> Passage shown
-- Opening Marker --

Income Tax Slabs and Rates for FY 2026-27 (AY 2027-28)

What is Income Tax Slab?

Income tax in India is levied based on a slab system, where different income ranges are taxed at different rates. As your income goes up, the tax rate on the higher income also increases. This system ensures that those with higher incomes pay a larger percentage in taxes.

Updated On - 21 Feb 2026

Union Budget 2026: No Change in Income Tax Slabs

In the Union Budget 2026, the Finance Minister did not announce any changes in tax slabs or basic exemption limits. The slabs that were announced in the previous budget remain in force for FY 2026-27 (AY 2027-28).

As per the Income Tax Act, the slabs are revised periodically by the government through the Union Budget. Taxpayers can now choose between the New Tax Regime (lower tax rates but fewer deductions) and the Old Tax Regime (higher rates with multiple exemptions and deductions).

Tax Slabs in India

Income Tax Slabs for FY 2026-27

New Tax Regime

Income Tax Slab

Tax Rate

Up to Rs.4 lakh

Nil

Rs.4 lakh – Rs.8 lakh

5%

Rs.8 lakh – Rs.12 lakh

10%

Rs.12 lakh – Rs.16 lakh

15%

Rs.16 lakh – Rs.20 lakh

20%

Rs.20 lakh – Rs.24 lakh

25%

More than Rs.24 lakh

30%

  1. Rebate: For income up to Rs.12 lakh, no tax needs to be paid. Under the new regime, there is a rebate of Rs.60,000. However, this rebate does not apply in case of special tax income.
  1. Surcharge: 25% is the maximum surcharge rate for income more than Rs.2 crore.
  1. Senior Citizens: Under the new regime, no beneficial slab rates are provided for senior citizens.

Old Tax Regime

Individuals Below 60 years, HUF, and NRIs

Income Tax Slab

Tax Rate

Up to Rs.2.5 lakh

Nil

Rs.2,50,001 – Rs.5 lakh

5%

Rs.5 lakh – Rs.10 lakh

20%

More than Rs.10 lakh

30%

Aged Between 60 Years and 79 Years

Income Tax Slab

Tax Rate

Up to Rs.3 lakh

Nil

Rs.3 lakh – Rs.5 lakh

5%

Rs.5 lakh – Rs.10 lakh

20%

More than Rs.10 lakh

30%

Aged 80 Years and Above

Income Tax Slab

Tax Rate

Up to Rs.5 lakh

Nil

Rs.5 lakh – Rs.10 lakh

20%

More than Rs.10 lakh

30%

Tax Slabs for Domestic Companies

Sections

Tax rate

Surcharge

Normal Rate (Turnover ≤ ₹400 crore)

25%

7% or 12%

Section 115BAA

22%

10%

Section 115BAB

15%

10%

Others

30%

7%/12%

Note: Companies under section 115BA face a 7% surcharge for income over Rs.1 crore and 12% above Rs.10 crore. Under sections 115BAA and 115BAB, the surcharge is fixed at 10% regardless of income.

-- Closing Marker --

> Required tasks
1. Check these three statements against the page on income tax slabs, replying yes or no to each and quoting the deciding words exactly. (a) The Union Budget 2026 changed the basic exemption limits. (b) Senior citizens get beneficial slab rates under the new regime. (c) The surcharge under sections 115BAA and 115BAB stays the same whatever the income.
2. Using the page on income tax slabs, answer the following.
(a) On what date was the page updated?
(b) What tax rate does the new tax regime set for the slab "Rs.16 lakh – Rs.20 lakh"?
(c) Up to what income is the rate nil under the old tax regime for those aged 80 years and above?

> Data provided
-- Opening Marker --

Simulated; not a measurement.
{"formula": "NaSi", "space_group": "C2/c", "property": "point defect", "of": {"defect": "C on Si's site", "site": ["Si", "8f", 0.0644, 0.1973, 0.6912]}, "method": {"name": "r²SCAN supercell at one k-point, searched from several starting structures in PBEsol, corrected for its size, and set against HSE06's band edges", "program": "VASP 6.6.1, with our DFT code for the band edges and the permittivity, and pydefect 0.10.1 for the correction"}, "notes": ["Aligned by the mean electrostatic potential, HSE06's valence-band top lies 0.19 eV below r²SCAN's, and its conduction-band bottom 0.01 eV below r²SCAN's, whose gap is 1.50 eV with the supercell's settings. Unless it is said below, a deep level stays put while those edges move, so its depth changes by that edge's shift.", "The remaining notes are on the crystal's structure and ground state.", "The gap in r²SCAN is typically 20 to 30% too narrow, by our tests."], "caution": "Some of these results are doubtful; see the notes after them.", "values": {"host_band_gap_eV": 1.68, "stable_charges": [0], "transition_levels": [], "formation_energy_with_fermi_level_at_valence_band_top_eV": {"+2": 2.53, "+1": 2.3, "0": 2.2, "-1": 4.04, "-2": 6.16}, "formation_energy_with_fermi_level_in_mid_gap_eV": 2.2, "growth_for_these_energies": {"favours_the_defect": "most", "chemical_potentials_from_elements_at_0_K_eV": {"C": -0.46, "Si": -0.14}, "in_equilibrium_with": ["elemental Na", "solid SiC from the Materials Project"]}}, "structure": {"cell": {"a": 12.096, "b": 6.43, "c": 11.062, "beta": 118.26}, "sites": [["Na", "8f", 0.1348, 0.0907, 0.4563], ["Na", "8f", 0.1455, 0.3358, 0.1439], ["Si", "8f", 0.0644, 0.1973, 0.6912], ["Si", "8f", 0.0951, 0.4557, 0.8583]], "relaxed_in": "r²SCAN", "starting_structure": "a measured one from the Crystallography Open Database"}, "ground_state": {"method": "r²SCAN", "program": "our DFT code", "energy_above_hull_meV_per_atom": 0, "magnetic_order": "none"}, "notes_on_the_results": {"notes": ["Charges from +2 to −2 were calculated, in a supercell of 48 atoms whose images lie 11.1 Å apart. There, at one mean-value k-point, away from Γ, VASP relaxed 18 defect structures with PBEsol, and then, with r²SCAN, the best at each charge that the defect held. A relaxation stops, often at its first step in the second functional, once it is predicted to gain under 4 meV more in the first or 8 meV in the second, and that gain is counted. One that runs out of steps may have up to 50 meV left. The size correction (after Kumagai and Oba) uses a static permittivity of 12.3 to 16.2 by axis. Of two sites it is on the one that is lowest at a charge of 0, by 0.06 eV in PBEsol. Its other charges were started only there, and on another site its levels may differ.", "The defect is neutral at every Fermi level, with no level in the gap. No positive state was found to be stable in the gap (though the crossing (+1/0) lies only 0.10 eV inside the valence band). No negative state was found to be stable in the gap (though the crossing (0/−1) lies only 0.16 eV inside the conduction band).", "At a charge of 0, it has 3 Si at 1.97 to 2.00 Å and 1 Na at 2.48 Å, where Si had 3 Si at 2.38 to 2.46 Å and 1 Na at 2.86 Å, and lies 0.6 Å off the site, and one Na atom has moved 1.2 Å towards the defect's site.", "At a charge of +2 it or the atoms near it can rearrange, but the best such structure that was found misses being stable by 0.33 eV where it comes nearest: it has 3 Si at 1.84 to 2.56 Å and 1 Na at 2.58 Å, where Si had 3 Si at 2.38 to 2.46 Å and 1 Na at 2.86 Å, and lies 0.6 Å off the site, and one Si atom has moved 0.7 Å towards the defect's site.", "At a charge of −1 and −2, where it isn't stable, the last carriers may be the band's own, which only so small a cell holds near the defect. An electron that might trap itself beside it wasn't sought. Only the nearest neighbours are listed, so longer bonds may be left out."], "on_the_method": {"known_error": "This sort of defect wasn't checked systematically, but donors' levels deeper than 0.1 eV were 0.4 eV from measured ones on average, and anion vacancies' 0.6 eV; formation energies were 0.5 eV off for Schottky and Frenkel pairs, nearly all in halides, and a like calculation of neutral oxygen vacancies was 0.8 eV off."}}, "run_times": {"this_property": ["Our DFT code, r²SCAN single point (16 atoms, 24 k-points): 5 s on 4 vCPUs (AMD EPYC).", "Our DFT code, HSE06 single point with band energies (16 atoms, 60 k-points, bands at 4 k-points): 2.6 min on 32 vCPUs (Intel Xeon).", "Our DFT code, r²SCAN single point with band energies (16 atoms, 60 k-points, bands at 4 k-points): 8 s on 4 vCPUs (AMD EPYC 9R45).", "Our DFT code, r²SCAN DFPT Γ-point phonons, permittivity and Born charges with their ground state (16 atoms, 48 k-points, further k-points of its own for the field's response): 78 s on 16 vCPUs (AMD EPYC).", "pydefect, finite-size charge corrections, 26 runs: 2 to 4 s each on 4 vCPUs, summing to 76 s.", "Its runs, timed or not, include those on the perfect crystal, and any on an element, but not those behind its hull of competing phases."]}}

-- Closing Marker --

> Task-by-task results
1.
(a) No: "the Finance Minister did not announce any changes in tax slabs or basic exemption limits."
(b) No: "Under the new regime, no beneficial slab rates are provided for senior citizens."
(c) Yes: "Under sections 115BAA and 115BAB, the surcharge is fixed at 10% regardless of income."

2.
(a) The page was updated on 21 Feb 2026.
(b) The tax rate for that slab is 20%.
(c) The rate is nil up to Rs.5 lakh.